BOARDMAN, Ohio (WKBN) – Over the last year, Boardman Police have been working to get body cameras for the department.

As of Monday morning, there will be 63 body cameras, put to use, by Boardman Police.

It’s something that Chief Todd Werth said he’s wanted since he took over the department 4 years ago.

Werth said over the last year, they did their research on which camera would work best for them.

“We narrowed it down to three different body cameras, which we tested over the summer and into the early fall and decided on WatchGuard Motorola,” he said.

Chief Werth reached out to other departments for advice on writing the policies for using the body cameras.

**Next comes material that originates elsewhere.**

Crystal record: Cd4HgZnSe3Te3 (Cm)

This crystal was built from Cd5ZnSe3Te3 (Cm; itself made from CdTe by substitution) by replacing 20% of the Cd by Hg in an ordered pattern.

We optimised the atoms and lattice with plane-wave r2SCAN in VASP, keeping the symmetry. For comparison we relaxed it with PBEsol (VASP) and the machine-learned potential SevenNet-l3i5.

“Police departments should have body cameras, totally agree with that statement. But the behind the scenes things, to make sure we get it right, our officers buy into the program,” he said.

Chief Werth said the cameras can help with transparency, conduct investigations and help officers in training along with helping his officers in the field.

Patrolman Joe Olinger said this is really important for the safety of citizens and officers.

“Anytime we go on a call, it will document anything we do and therefore, there will be no allegations of misconduct,” Olinger said.

When an officer wants to start recording, they hit the button once, but what happens in a stressful situation where an officer forgets to hit record? Chief Werth said they have it covered.

“We have the limited ability, for a period of time, cause it’s constantly recording over itself, to go back and capture that video,” he said.

When an officer does a self-initiated stop, they are supposed to hit record and afterward, the officer or supervisor can review that footage.

That’s something Patrolman Olinger said he knows he would have liked in the past.

“Anytime we go on a call, it would be nice to go back and see everything that happened,” Olinger said.

In total, it cost the department over $200,000, over 5 years, including Cloud storage.

Some of the money is being offset by grants.